In today’s society, we know no different and have simply adopted these tailoring styles because that is the way it’s been done for centuries, but have you ever wondered the where the differentiation came from and why?
There are actually several theories behind this quaint tailoring fact that range from the sensible to the ridiculous! Here, we explore the origins and try to get a grasp on why it is still the same today.

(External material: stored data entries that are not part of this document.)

{"formula": "Ir₅Ni₃", "sg": "I4̄m2", "case": "-1.6% biaxial strain in the (001) plane", "xc": "TM", "density of states within about 0.2 eV of the Fermi energy [states/eV per atom]": 1.520}
{"formula": "K₂ZrTiO₆", "sg": "Cm", "case": "+0.8% uniaxial strain along [100]", "xc": "DFT-r2SCAN", "atomic volume [Å3/atom]": 13.4}
{"formula": "Cu₂BiScSe₄", "sg": "I4̄2m", "xc": "MACE-MPA-0 (machine-learned potential)", "remark": "without LO-TO splitting", "top zone-centre optical mode [cm⁻¹]": 228}
{"formula": "C₁₄H₂₀CuF₁₂N₂O₂", "sg": "P2/c", "xc": "PBEsol+D3", "calculated bandgap energy [eV]": 0.87}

Calculations on Co₂CuSn₄ [R3̄m] with PBEsol+DMFT yield a largest long-lived d-shell local moment in the paramagnetic state of 0.143 μ_B, an instantaneous d-shell moment (maximum over sites) of 1.344 μ_B and a quasiparticle mass enhancement factor m*/mb of 1.280.
Calculations on Ru substituting for Cu in chalcopyrite CuGaS2 [I-42d] (1 in 10) with PBEsol+DMFT yield a largest long-lived d-shell local moment in the paramagnetic state of 2.375 μ_B and an instantaneous d-shell moment (maximum over sites) of 2.535 μ_B.
With PBEsol+DMFT, we obtain for CaFe₂Ni₃ [P6/mmm] a largest long-lived d-shell local moment in the paramagnetic state of 2.396 μ_B and an instantaneous d-shell moment (maximum over sites) of 2.623 μ_B.
With PBEsol+DMFT, we obtain for Fe₂CoNi₅ [Cmmm] a largest long-lived d-shell local moment in the paramagnetic state of 2.473 μ_B and an instantaneous d-shell moment (maximum over sites) of 2.718 μ_B.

First-principles data

r2SCAN+rVV10 predicts that BaPtH₃ (space group C2/c, #15) has a bulk modulus of 45 GPa.

r2SCAN gives AlGe2As (space group Pmm2) a formation energy of -0.28 eV per atom.

phonons alone in r2SCAN, at 300 K gives Rh₂Zn₃ (space group I4/mmm, #139) a mean free path of electrons at 300 K of 14.0 nm.

r2SCAN gives Be₂Ge₂As₃P (space group C2, #5) a formation energy of -0.27 eV per atom.

r2SCAN predicts that SrC₃Br (space group P-3m1, #164) has a volume of 18.6 Å³ per atom.

r2SCANh predicts that LiCu₅Ta₂Te₈ (space group P-4m2, #115) has a density of 6.33 g/cm³ and an energy above competing phases of 57 meV/atom.

r2SCAN, harmonic gives InS₉ (space group R-3, #148) a lowest optical phonon at Γ (negative if imaginary) by r2SCAN of 45 cm⁻¹, a highest phonon at Γ without the LO shift by r2SCAN of 513 cm⁻¹, a lowest phonon among the waves that double the cell (negative if imaginary) by r2SCAN of 24 cm⁻¹, a most imaginary phonon (negative, or 0 if there is none) by r2SCAN of 0 cm⁻¹, a top of the phonon spectrum by r2SCAN of 517 cm⁻¹ and a mean phonon frequency by r2SCAN of 215 cm⁻¹.

phonons alone in r2SCAN, at 300 K gives Zn₃Al (space group P4/mmm, #123) a mean free path of electrons at 300 K in r2SCAN of 14.4 nm.

r2SCAN gives Ca2NiS (space group Cmcm) a formation energy of -1.21 eV per atom.

r2SCAN predicts that MgZr2N3 (space group I4/mmm) has a bulk modulus of 232 GPa.

r2SCAN+U gives TlTiVO₅ (space group Pna2₁, #33) a theoretical band gap of 2.84 eV.

r2SCAN gives the (113) surface plane of Co₇ZnB₄ (space group Amm2, #38) a surface energy of 2.44 J/m².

First-principles data

* PbSn2Se2Te [P3m1, no. 156]: DFT-r2SCAN volume 30 Å³ per atom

Simulation summary

Q: What does r2SCAN meta-GGA give for SnGa7 (space group R3)?
A: The calculated band gap is 0.00 eV.

Experiment gives InGaZnO4 (R-3m) a band gap of 3.27 eV (powder, optical gap).
Q: What does HSE06 hybrid DFT give for InGaZnO4 (space group R3m)?
A: The calculated band gap is 2.79 eV.

Task: estimate the DFT-LDA result for AgPb4O4Cl (space group P4/n) (-2.25% biaxial strain in the (001) plane).
Answer: calculated band gap 2.07 eV

Q: What does DFT (PBEsol) give for Si5C4Ge (space group Cm)?
A: The calculated band gap is 0.00 eV.

Experiment gives unstrained CsCdCl3 (P63/mmc) an optical gap of 4.75 eV (optical absorption).
Task: estimate the PBE0@PBE result for cubic CsCdCl3 (space group Pm-3m) (+3% biaxial strain in the (001) plane, other dimensions held).
Answer: calculated band gap 3.74 eV

In the lab, ScNbO4 (monoclinic wolframite-type, P2/c) shows a band gap of 4.8 eV (powder, UV-vis diffuse reflectance).
Q: What does r2SCAN0 give for ScNbO4 (space group P-4m2)?
A: The calculated band gap is 4.39 eV.

Q: What does DFT (PBE) give for HfTiNbN3 (space group I4mm) (+1% uniaxial strain along [110], other dimensions held)?
A: The calculated band gap is 0.00 eV.

Q: What does DFT (PBEsol) give for CaHfMoO6 (space group P312)?
A: The calculated band gap is 2.66 eV.

Task: estimate the DFT (PBEsol) result for Al3GaSb4 (space group P-43m) (+2% biaxial strain in the (001) plane).
Answer: calculated band gap 0.24 eV

As measured, unstrained CaS (Fm-3m) has a band gap of 4.43 eV (roughly, an indirect gap between Γ and X, at an unstated temperature).
Q: What does HSE06@PBE give for CaS (space group Fm-3m) (on the lattice of SrS)?
A: The calculated band gap is 3.91 eV.

Task: estimate the r2SCAN+rVV10 result for Hf2ZrSe3Te3 (space group P3m1) (-1% biaxial strain in the (0001) plane).
Answer: calculated band gap 0.00 eV

Q: What does revPBE give for InGa7P8 (space group P3m1)?
A: The calculated band gap is 1.09 eV.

Simulation summary

HSE06 predicts that Zr$_{2}$Si (space group P$\bar{6}$2m, hexagonal) has an E$_{f}$ of -0.82 eV/atom. As measured, Zr2Si (I4/mcm) has a formation enthalpy of -210 kJ/mol (298 K).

Calculated properties

At the HSEsol level, Al4BaSe7 (Pc, monoclinic) shows a high-frequency dielectric constant ε∞ of 5.35, a lowest Γ-point optical vibrational wavenumber of 9 cm^-1 and a maximum zone-center phonon frequency with LO-TO splitting of 445 cm^-1.

According to r²SCANh, AlNOZn (I41md, tetragonal) has a high-frequency dielectric constant ε∞ of 4.54, a lowest Γ-point optical vibrational wavenumber of 119 cm^-1 and a maximum zone-center phonon frequency with LO-TO splitting of 801 cm^-1.

According to DFT (r2SCAN), Be2Ga2O5 (Ima2, orthorhombic) has a high-frequency dielectric constant ε∞ of 3.69, a lowest Γ-point optical vibrational wavenumber of 110 cm^-1 and a maximum zone-center phonon frequency with LO-TO splitting of 1023 cm^-1.

At the r²SCANh level, AsGaGeSi3 (P212121, orthorhombic) shows a high-frequency dielectric constant ε∞ of 11.17, a lowest Γ-point optical vibrational wavenumber of 57 cm^-1 and a maximum zone-center phonon frequency with LO-TO splitting of 493 cm^-1.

Computed values

- GdCoIn5 [P4/mmm]: DFT-r2SCAN calculated band-gap energy 0.00 eV
- Cu2TeCl2 [P-1]: DFT-HSE06 calculated band-gap energy 0.43 eV
- Al2AsSe [P4/mmm]: DFT-r2SCAN calculated band-gap energy 0.00 eV
- MgNi2F6 [P4_2/mnm]: DFT-HSE06 calculated band-gap energy 6.48 eV
- Ba8Zn7Tc(CO3)8F16 [P-6]: PBE0 calculated band-gap energy 3.30 eV
- LiGeON [Pca2_1]: DFT-HSE06 calculated band-gap energy 5.12 eV
- Y2CoGe6 [Fm-3m]: DFT-r2SCAN calculated band-gap energy 0.00 eV
- BaBi2Ta2O9 [I4/mmm]: DFT-r2SCAN calculated band-gap energy 2.62 eV
- Nb8CrRh23 [P4/mmm]: DFT-r2SCAN calculated band-gap energy 0.00 eV
- Ca3MoO6 [R-3]: DFT-HSE06 calculated band-gap energy 4.02 eV
- SrTa2O3(PO4)2 [R-3m]: DFT-HSE06 calculated band-gap energy 4.22 eV
- YAuPb [F-43m]: DFT-r2SCAN calculated band-gap energy 0.00 eV
- GaAlS3 [Cc]: DFT-HSE06 calculated band-gap energy 3.34 eV
- Rb4Au6Se3S2 [P31m]: G0W0 with spin-orbit coupling calculated band-gap energy 3.31 eV
- Hf3Al [P6_3/mmc]: r2SCAN+rVV10 calculated band-gap energy 0.00 eV
- BiGa2S4 [P4/nnc]: DD-RSH-CAM with spin-orbit coupling calculated band-gap energy 2.81 eV
- Sr24Ti7SnO40 [I-4m2]: r2SCANh calculated band-gap energy 3.97 eV
- InP: r2SCAN+rVV10 calculated band-gap energy 1.05 eV; vs experiment: band gap = 1.3 eV (sphalerite)
- chalcopyrite CuAlSe2 [I-42d]: DFT-HSE06 calculated band-gap energy 2.34 eV; vs experiment: band gap = 2.7 eV
- SrCa3La2Sb2O12 [P1]: DFT-HSE06 calculated band-gap energy 5.76 eV
- BiBO3 [P2_1/c]: DFT-HSE06 calculated band-gap energy 4.35 eV
- TlZnPO4 [P2_1]: DFT-HSE06 calculated band-gap energy 5.08 eV
- langasite-type Ca3Ga3NbSi2O14: DFT-HSE06 calculated band-gap energy 5.34 eV
- Ge2Te3 [P-3]: DFT-HSE06 calculated band-gap energy 1.97 eV
- CdIn4As4Se [R3m]: r2SCAN+rVV10 calculated band-gap energy 0.12 eV
- ZnGa2GeN4 [I-42m]: r2SCANh calculated band-gap energy 2.88 eV; vs experiment: ZnGa2GeN4 (alloy, P63mc): band gap = 3.02 eV
- Ba16Ag8Sc7GaO32 [I4/mmm]: DFT-HSE06 calculated band-gap energy 3.20 eV
- ordered Hf0.5Zr0.5O2 [P2_1/c]: DFT-HSE06 calculated band-gap energy 5.42 eV
- Ag3GeO4 [P-43n]: DFT-r2SCAN calculated band-gap energy 0.00 eV
- SrGa2As2 [R-3m]: DFT-HSE06 calculated band-gap energy 0.20 eV
- La3BiS6 [P2_1/m]: DFT-HSE06 calculated band-gap energy 1.78 eV
- YS2 [P2_1/c]: DD-RSH-CAM with spin-orbit coupling calculated band-gap energy 1.19 eV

Computed values

ordered Mg0.5Zn0.5O(010) surface in Pmc21, 5.6 Å thick
functional: optB86b-vdW
remark: doubtful: it includes the strain energy of another functional's geometry
γ_surf: 1.44 J m-2

HfCo2Si2(100) surface in I4/mmm, 7.4 Å thick
functional: SevenNet-l3i5 (machine-learned potential)
γ_surf: 2.15 J m-2

Zn2BeS2Se(010) surface in Imm2, 5.6 Å thick
functional: PBEsol
γ_surf: 0.60 J m-2

MnP-type ZrTe in Pnma, (001) surface, 14.0 Å film
functional: PBEsol
remark: doubtful: it includes the strain energy of another functional's geometry
γ_surf: 1.22 J m-2

rock-salt LaSb in Fm-3m, (001) surface, 16.4 Å film
functional: PBE
γ_surf: 0.49 J m-2

Ti2CN(11-20) surface in R-3m, 9.1 Å thick
functional: PET-MAD-S 1.6 (machine-learned potential)
γ_surf: 3.54 J m-2

Ga3NAs2 in P3m1, (11-20) surface, 5.6 Å film
functional: PBE
remark: doubtful: it includes the strain energy of another functional's geometry
γ_surf: 0.31 J m-2

NiMgO2(10-10) surface in R-3m, 3.5 Å thick
functional: PET-OMat-S (machine-learned potential)
γ_surf: 1.80 J m-2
{"formula": "NbMoB2", "sg": "Amm2", "xc": "rSCAN", "density of states within about 0.4 eV of the Fermi energy [states/eV per atom]": 0.364}
{"formula": "orthorhombic Rh₂PtCdO₆", "sg": "Cmmm, #65", "xc": "r²SCAN", "density of states within about 0.4 eV of the Fermi energy [states/eV per atom]": 0.605}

Computed values

r²SCAN with HSE06 band edges gives Hf2Si in contact with 3C-SiC(100) (remark: this method failed its lab check) a barrier height ΦBn of 0.59 eV and a barrier height ΦBp of 1.63 eV.

r²SCAN+rVV10 with HSE06 band edges gives a hexagonal Zr(10-10) contact to orthorhombic Zn2SnO4(101) [spinel (111)] (remark: this method failed a lab check: a barrier's change between two metals on one substrate) a barrier height ΦBn of -0.50 eV and a barrier height ΦBp of 3.31 eV.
Calculations on C18H16 (space group No. 14) with r2SCAN+rVV10 yield a calculated least direct gap of 1.82 eV.

Calculations on C19H11Cl2MnN3 (space group No. 2) with r2SCAN+rVV10 yield a formation energy of -0.12 eV/atom.

Calculations on CoPaI6 (space group No. 162) with r2SCAN+U+rVV10 yield a mean electron effective mass of 14.00 m_e.

Calculations on AuGaS2 (space group I-42d) with r²SCAN yield a distance to the next valence band of 0.23 eV.

With r2SCAN+rVV10, we obtain for TcSO6F (space group No. 14) a hole density of states mass of 13 m_e, an effective density of valence states at 300 K of 1.1e+21 per cm³ and a distance to the next valence band of 0.00 eV.

With r²SCAN, we obtain for Na2Cd2O3 (space group No. 14) a mean electron effective mass of 0.25 m_e.

With r²SCAN, we obtain for Sc4Pd2AgAu (space group No. 166) a width of hyperbolic range of 0.00 eV and a mean interband ε2 from 800 to 2500 nm of 12.

With r²SCAN, we obtain for Pt5Cu (space group No. 12) a resistivity times mean free path along worst axis of 10.4 ×10⁻¹⁶ Ω m².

The most well known reasons
What seems to be the most prevalent reasoning behind it is the fact that for the most part, men have always tended to dress themselves throughout history and with the majority of people being right-handed it made sense for men’s shirts to fasten to the right. Whereas women, particularly those of considerable wealth that could afford intricate clothing with buttons, would have a maid to dress them, so it would be easier for the maid to do the fastenings up on the left, as again, most would likely be right-handed.
More practical reasons
Further to this, there is also evidence to suggest there is an even more practical reasoning behind men’s clothing fastening to the right, as it was easier to access their weapon. This theory can date as far back as the hunter-gather era, where a weapon would be pulled from left to right. Therefore having the fastening of a garment on the right-hand side would make it easier to get a handle on the weapon to defend oneself.
The theory behind why women fasten left is also said to relate back to babies. The idea being that most women would hold their baby on their left-side leaving their dominant right-hand free to open a left-hand fastened garment for breastfeeding more easily.
Obscure tailoring folk tales
Other more tenuous theories also include Napoleon. It’s rumoured that women used to mock his infamous ‘hand-in-waistcoat’ pose, so he ordered women’s garments to be fastened from the opposite side to quash people humiliating him. What truth there is to this is debatable, but it’s an interesting theory nonetheless.
On the whole, the reasoning behind it seems to be a practical one, for both men and women. It may be an antiquated theory in the modern world today, but it seems unlikely and possibly unnecessary to change any time soon.